We've all had to suffer through those first dates that we'd rather slit our wrists than repeat, so no need to go into detail about that (the dull guy, the perv, the workaholic, the blind date that looks nothing like the Brad Pitt that was promised ...), and unfortunately a one-hour dinner can seem like eternity.
Pop quiz: How should one end said horrific first dates?
A. Drink yourself silly, so that no matter what he does or says, he's utterly charming.
B. Suffer through the main course pretending to be moderately interested, pray he doesn't lean in for a kiss, then avoid the guy like the plague for the next few days until he gets the hint.
C. Tell the truth. You're bored out of your mind.
D. What date? I'm happily married. (If that's the case, then, well, boo on you.)
Answer: C Tell the truth.
After suffering through more horrible first dates than I even care to think about, I had an epiphany during one particularly bad one. His uber-dry British humor clashed with my typical American awkward-sarcasm, and I could tell it was going nowhere even before I finished my first vodka tonic.
I was missing Grey's Anatomy for this?
Suddenly it hit me. Why do I have to suffer through another round and then dinner? Who's forcing me? Because it's the "polite" thing to do?

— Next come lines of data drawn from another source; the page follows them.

DFT results

formula & symmetry & system & theory & remark & result \\
\hline
Cu3Ge18O32 & Pm & wavelength: 555, thickness: 200 & r2SCAN & - & b* value 5; chroma 9; flat-surface solar absorptance 75 %; T_vis (daylight, 200 nm thick film) 4 %; spectral width of the hyperbolic region 0.10 eV; difference in %R between polarizations (λ = 555 nm) 9 points \\
Cs2MgHfO4(213) & I-4 & - & r2SCAN & perhaps lowered by a distortion & surface energy per unit area 0.61 J m-2 \\
CdGa3SiP5 & C222_1 & - & r2SCAN & - & atomic volume 20.6 Å^3/atom \\
Cs2Sb2(O2)F10 & P2/m & - & HSE06 & - & theoretical energy band gap 5.07 eV \\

Calculated properties

[r²SCAN+rVV10] C16H26O2S2 (P-1): average Bader charge of C = -0.05 e, average Bader charge of H = 0.04 e, average Bader charge of O = -1.33 e, average Bader charge of S = 1.22 e
[DFT-r2SCAN] Ti2CrAg (P4/mmm): average Bader charge of Ti = 0.97 e, average Bader charge of Cr = -0.98 e, average Bader charge of Ag = -0.95 e
[DFT-r2SCAN] SrCuZn (P-6m2): average Bader charge of Sr = 1.34 e, average Bader charge of Cu = -0.79 e, average Bader charge of Zn = -0.55 e
[r²SCAN+rVV10] SrLaCuTe3 (P21/m): average Bader charge of Sr = 1.49 e, average Bader charge of La = 1.72 e, average Bader charge of Cu = 0.17 e, average Bader charge of Te = -1.13 e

Sure, it may be polite to not run out of the restaurant screaming, but are you doing anyone a favor by wasting both parties' time and money? No! So ... I told the truth.
"You're really nice, and it was great meeting you. I'm just not feeling it. I'm going to head out. Thank you though!" Sweet, simple, and to the point. I was expecting him to storm off in a huff at being rejected, but instead, he thanked me. "Wow, a tad bit blunt, but I appreciate the honesty. Thank you." We hugged it out, and I got home in time for Private Practice. It may not be the happily ever after I'm on a constant search for, but it was for me that night.
I've since used this exercise on three other dates, and all three responded positively. The bottom line is, not everyone you go out with is going to be compatible with you, and most sane people are aware of this. They don't want to waste their time (or money) any more than you do. People draw out bad first dates thinking that it's the respectful thing to do, when in reality, they have a third party joining them and it's in the form of a big pink elephant that no one wants to talk about.
Might as well just cut to the chase and admit it.
Have you ever suffered through a bad first date? How did you handle it?